Check the passage on Plunder the Tombs against the statements here. For each one, answer yes if it agrees with the passage or no if it does not, and quote the exact words that decide it.
1. The writer's visits to Goth clubs grew more frequent in the early 21st century.
2. The newer Goth DJ the writer recently met was 22.
3. The writer took Mick Mercer's first two books off the bookshelf.

═════ PASSAGE TO READ

So, although I may not have had definite vision for what I did want Plunder the Tombs to be, I also had some spectacularly bad examples that I knew I didn’t want to be. If bad examples are good for anything then it’s as educational material. To understand what it did become, it’s probably useful to understand what motivated me to create Plunder the Tombs in the first place. You see, after becoming hugely disillusioned with what the Goth scene had become, I basically all but walked away from it for almost a decade. I spent most of the early parts of the 21st century exploring Electro Clash, Black Metal and Post-Rock, and my visits to Goth clubs became less and less frequent, not helped by the realization that I was quite literally old enough to be some of the new kids’ Dad. (I recently met one of the newer Goth DJs on the block – she was 22, which means she was born the year I started DJing, which was quite the little mindfuck.

I’m sharing a DJ booth with her at the next Descent in about two weeks though which should be fun). But I’m getting off-track. One day in 2010 I suddenly clued onto the fact that I actually was still interested in Goth music, but after almost two decades of DJing the stuff, while I had accumulated a huge collection, I was only still listening to the older stuff. This, bands like Sex-Gang Children, Virgin Prunes and Rozz-era Christian Death, I realized that I was still really passionate about in a way that I hadn’t been with anything since. This set off a train of thought – “What was there out there that I’d missed out on the first time around?” and I dragged Mick Mercer’s first two books off my bookshelf for the first time in years, dusted them off, and quickly realized what a huge volume of material there actually was lurking out there.

══════════
═════ EXERCISE DATA

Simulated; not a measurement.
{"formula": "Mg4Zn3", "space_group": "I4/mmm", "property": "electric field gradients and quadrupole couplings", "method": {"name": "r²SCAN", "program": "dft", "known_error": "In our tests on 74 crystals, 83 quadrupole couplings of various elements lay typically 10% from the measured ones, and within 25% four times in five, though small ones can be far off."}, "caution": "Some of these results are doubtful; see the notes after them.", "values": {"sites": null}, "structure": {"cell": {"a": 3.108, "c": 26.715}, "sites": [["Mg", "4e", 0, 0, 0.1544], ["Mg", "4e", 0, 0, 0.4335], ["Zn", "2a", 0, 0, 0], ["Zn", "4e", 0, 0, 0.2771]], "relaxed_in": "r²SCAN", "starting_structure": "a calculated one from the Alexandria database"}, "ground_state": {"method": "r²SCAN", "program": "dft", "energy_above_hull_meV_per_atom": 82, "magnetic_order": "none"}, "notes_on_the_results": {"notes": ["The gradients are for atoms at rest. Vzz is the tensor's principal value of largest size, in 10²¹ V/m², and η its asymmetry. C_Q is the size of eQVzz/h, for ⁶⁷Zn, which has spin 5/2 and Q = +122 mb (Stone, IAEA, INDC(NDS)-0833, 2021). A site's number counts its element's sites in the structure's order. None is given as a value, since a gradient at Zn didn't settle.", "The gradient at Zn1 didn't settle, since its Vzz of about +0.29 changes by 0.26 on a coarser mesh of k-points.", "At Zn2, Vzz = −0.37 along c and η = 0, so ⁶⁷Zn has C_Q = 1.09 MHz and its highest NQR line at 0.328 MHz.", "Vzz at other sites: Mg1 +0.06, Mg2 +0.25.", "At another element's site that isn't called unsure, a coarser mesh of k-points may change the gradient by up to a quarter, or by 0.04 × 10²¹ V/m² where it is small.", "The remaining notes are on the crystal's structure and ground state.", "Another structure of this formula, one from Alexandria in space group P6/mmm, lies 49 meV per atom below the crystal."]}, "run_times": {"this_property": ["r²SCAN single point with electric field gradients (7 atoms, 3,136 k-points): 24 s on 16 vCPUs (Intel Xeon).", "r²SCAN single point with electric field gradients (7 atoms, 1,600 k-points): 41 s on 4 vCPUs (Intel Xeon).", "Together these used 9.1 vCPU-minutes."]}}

══════════
═════ EXERCISE DATA

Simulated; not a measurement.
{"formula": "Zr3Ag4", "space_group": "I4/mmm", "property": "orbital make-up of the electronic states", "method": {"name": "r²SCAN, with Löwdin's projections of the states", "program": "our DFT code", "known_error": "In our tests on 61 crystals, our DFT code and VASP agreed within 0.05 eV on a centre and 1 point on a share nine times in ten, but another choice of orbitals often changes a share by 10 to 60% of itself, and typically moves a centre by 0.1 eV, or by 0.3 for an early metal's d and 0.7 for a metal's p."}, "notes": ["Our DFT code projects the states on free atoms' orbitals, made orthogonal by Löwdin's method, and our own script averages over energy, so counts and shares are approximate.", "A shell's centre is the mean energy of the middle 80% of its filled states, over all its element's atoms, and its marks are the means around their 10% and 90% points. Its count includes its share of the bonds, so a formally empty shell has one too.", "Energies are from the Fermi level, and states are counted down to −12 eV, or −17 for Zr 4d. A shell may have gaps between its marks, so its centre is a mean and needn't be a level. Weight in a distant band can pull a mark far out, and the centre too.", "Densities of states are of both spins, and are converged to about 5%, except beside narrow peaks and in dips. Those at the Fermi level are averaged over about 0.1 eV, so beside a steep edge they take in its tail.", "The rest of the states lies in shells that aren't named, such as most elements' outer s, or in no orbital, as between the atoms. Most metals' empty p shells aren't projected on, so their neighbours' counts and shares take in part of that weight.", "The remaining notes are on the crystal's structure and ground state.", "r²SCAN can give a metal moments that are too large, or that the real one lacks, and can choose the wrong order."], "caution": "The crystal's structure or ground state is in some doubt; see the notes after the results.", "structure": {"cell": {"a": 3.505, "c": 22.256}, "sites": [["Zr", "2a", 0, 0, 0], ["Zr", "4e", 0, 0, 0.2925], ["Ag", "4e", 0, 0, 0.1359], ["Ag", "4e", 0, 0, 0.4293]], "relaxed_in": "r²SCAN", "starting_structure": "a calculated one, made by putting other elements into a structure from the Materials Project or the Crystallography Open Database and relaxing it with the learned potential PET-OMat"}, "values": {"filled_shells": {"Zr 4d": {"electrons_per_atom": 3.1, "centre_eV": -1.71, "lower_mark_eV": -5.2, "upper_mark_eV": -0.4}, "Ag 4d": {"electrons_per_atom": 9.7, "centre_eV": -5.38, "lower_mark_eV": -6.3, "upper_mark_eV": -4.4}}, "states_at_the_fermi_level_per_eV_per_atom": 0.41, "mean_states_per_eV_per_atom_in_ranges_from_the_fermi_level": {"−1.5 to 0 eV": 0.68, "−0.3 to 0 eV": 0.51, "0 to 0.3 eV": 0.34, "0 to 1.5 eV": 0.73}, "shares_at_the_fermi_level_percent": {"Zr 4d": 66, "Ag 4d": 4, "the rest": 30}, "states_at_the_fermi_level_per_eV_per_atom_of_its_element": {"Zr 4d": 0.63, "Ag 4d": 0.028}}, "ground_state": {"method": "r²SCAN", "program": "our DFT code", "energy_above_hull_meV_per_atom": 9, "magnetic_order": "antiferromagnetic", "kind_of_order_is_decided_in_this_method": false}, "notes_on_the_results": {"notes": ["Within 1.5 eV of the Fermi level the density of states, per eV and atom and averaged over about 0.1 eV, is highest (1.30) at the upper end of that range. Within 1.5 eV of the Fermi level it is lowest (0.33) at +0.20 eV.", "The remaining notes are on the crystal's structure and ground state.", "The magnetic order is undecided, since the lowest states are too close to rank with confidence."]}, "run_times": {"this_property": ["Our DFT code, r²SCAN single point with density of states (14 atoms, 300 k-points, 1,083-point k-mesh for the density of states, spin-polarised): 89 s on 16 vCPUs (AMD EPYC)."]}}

══════════

EXPECTED ANSWER:
1. No: "my visits to Goth clubs became less and less frequent"
2. Yes: "she was 22"
3. Yes: "I dragged Mick Mercer’s first two books off my bookshelf"